> **WHAT YOU WILL DO**: Taking the entries below from the top, restate each line exactly and end with the line containing "DFT results".
*** Block opens ***
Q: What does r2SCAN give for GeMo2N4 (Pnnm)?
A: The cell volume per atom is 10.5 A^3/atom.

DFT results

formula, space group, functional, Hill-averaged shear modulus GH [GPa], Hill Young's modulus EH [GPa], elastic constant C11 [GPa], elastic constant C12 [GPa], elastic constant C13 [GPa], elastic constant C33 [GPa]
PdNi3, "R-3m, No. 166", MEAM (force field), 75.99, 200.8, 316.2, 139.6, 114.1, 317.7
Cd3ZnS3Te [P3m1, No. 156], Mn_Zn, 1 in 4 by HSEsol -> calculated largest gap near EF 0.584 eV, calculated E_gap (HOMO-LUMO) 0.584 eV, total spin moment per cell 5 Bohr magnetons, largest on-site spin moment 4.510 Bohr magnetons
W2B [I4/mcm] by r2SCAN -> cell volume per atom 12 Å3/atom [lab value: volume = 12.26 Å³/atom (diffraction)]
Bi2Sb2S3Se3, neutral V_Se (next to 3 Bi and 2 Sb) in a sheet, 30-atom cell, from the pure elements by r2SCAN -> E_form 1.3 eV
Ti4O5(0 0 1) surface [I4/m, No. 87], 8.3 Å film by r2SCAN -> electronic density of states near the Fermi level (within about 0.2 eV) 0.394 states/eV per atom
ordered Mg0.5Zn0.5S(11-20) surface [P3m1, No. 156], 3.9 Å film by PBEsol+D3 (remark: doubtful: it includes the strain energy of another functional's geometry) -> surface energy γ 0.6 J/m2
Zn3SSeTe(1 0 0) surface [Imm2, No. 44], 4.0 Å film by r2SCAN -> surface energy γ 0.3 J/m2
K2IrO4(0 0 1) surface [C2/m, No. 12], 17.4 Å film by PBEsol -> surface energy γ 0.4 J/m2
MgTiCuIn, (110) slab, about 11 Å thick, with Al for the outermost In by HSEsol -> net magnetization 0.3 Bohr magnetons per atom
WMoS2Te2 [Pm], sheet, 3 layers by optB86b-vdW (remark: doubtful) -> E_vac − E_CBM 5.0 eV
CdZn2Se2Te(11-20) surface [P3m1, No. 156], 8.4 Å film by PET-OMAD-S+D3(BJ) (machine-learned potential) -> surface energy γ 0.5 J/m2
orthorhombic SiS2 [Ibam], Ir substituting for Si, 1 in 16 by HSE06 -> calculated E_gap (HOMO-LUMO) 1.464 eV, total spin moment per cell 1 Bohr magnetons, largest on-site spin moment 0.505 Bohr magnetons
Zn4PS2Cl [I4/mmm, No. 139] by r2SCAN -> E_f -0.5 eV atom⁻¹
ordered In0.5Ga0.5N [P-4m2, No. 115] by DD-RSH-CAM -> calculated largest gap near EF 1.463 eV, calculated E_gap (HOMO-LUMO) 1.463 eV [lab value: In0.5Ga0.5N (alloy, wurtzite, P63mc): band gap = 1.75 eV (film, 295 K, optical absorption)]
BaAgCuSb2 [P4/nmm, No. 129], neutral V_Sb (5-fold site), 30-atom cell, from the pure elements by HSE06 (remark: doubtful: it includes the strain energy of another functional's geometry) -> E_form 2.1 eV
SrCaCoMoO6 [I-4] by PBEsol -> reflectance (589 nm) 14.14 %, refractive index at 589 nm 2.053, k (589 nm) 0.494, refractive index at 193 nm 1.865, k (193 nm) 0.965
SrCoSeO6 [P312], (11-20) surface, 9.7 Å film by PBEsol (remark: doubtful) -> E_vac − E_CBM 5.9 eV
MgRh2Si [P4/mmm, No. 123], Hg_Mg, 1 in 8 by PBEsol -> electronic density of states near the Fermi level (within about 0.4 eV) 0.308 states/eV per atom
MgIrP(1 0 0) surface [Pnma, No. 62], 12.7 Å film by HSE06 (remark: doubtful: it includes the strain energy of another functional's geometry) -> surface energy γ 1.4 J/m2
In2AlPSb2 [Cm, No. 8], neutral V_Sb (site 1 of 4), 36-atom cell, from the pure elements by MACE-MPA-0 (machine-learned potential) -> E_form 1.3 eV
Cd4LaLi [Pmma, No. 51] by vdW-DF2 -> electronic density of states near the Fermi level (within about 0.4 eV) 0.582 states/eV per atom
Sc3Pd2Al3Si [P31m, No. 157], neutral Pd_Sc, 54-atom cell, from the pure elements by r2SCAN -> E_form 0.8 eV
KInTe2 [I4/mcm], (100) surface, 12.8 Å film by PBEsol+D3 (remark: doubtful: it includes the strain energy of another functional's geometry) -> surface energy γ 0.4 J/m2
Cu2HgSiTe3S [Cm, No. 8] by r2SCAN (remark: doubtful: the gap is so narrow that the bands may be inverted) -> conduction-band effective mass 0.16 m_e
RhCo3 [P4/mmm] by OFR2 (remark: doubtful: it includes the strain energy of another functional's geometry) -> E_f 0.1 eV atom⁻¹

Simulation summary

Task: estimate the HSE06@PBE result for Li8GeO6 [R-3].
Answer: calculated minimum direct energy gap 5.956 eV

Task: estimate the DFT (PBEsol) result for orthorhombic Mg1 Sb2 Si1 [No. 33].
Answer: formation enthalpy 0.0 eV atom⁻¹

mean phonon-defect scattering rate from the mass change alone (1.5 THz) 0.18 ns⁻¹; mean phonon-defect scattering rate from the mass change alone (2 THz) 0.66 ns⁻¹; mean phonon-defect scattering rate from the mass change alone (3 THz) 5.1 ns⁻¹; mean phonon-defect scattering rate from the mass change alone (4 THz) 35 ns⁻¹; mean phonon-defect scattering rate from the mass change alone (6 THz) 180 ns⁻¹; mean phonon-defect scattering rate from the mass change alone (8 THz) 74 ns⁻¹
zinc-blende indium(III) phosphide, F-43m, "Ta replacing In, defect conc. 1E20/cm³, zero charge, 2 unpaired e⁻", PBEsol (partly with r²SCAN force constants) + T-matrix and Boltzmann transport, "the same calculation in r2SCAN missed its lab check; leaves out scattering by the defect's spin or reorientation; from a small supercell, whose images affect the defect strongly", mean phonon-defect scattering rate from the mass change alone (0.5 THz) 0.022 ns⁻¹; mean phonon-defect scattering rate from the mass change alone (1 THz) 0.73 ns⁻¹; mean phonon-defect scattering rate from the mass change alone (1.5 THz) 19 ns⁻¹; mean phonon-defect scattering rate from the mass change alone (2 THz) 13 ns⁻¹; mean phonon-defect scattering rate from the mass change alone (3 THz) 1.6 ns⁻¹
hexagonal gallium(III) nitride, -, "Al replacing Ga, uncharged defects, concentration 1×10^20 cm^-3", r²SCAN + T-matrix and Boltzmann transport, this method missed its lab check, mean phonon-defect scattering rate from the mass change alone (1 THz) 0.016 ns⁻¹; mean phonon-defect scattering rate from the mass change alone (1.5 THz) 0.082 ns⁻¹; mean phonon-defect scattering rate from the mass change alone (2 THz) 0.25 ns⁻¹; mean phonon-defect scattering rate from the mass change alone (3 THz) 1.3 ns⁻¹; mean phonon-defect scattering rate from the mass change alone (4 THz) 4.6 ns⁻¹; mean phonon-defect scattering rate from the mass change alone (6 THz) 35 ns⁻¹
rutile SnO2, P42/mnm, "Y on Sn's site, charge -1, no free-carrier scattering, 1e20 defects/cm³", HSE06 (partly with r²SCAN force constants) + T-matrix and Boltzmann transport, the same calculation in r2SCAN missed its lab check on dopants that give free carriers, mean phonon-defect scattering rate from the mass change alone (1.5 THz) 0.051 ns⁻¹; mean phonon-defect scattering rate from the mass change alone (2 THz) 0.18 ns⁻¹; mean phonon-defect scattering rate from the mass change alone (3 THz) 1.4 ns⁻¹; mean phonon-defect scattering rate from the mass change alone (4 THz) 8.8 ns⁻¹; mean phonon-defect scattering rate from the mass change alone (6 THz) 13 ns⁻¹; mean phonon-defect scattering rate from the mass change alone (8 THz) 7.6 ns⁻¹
*** Block closes ***
> **RESULT OF THIS EXERCISE**:
Q: What does r2SCAN give for GeMo2N4 (Pnnm)?
A: The cell volume per atom is 10.5 A^3/atom.

DFT results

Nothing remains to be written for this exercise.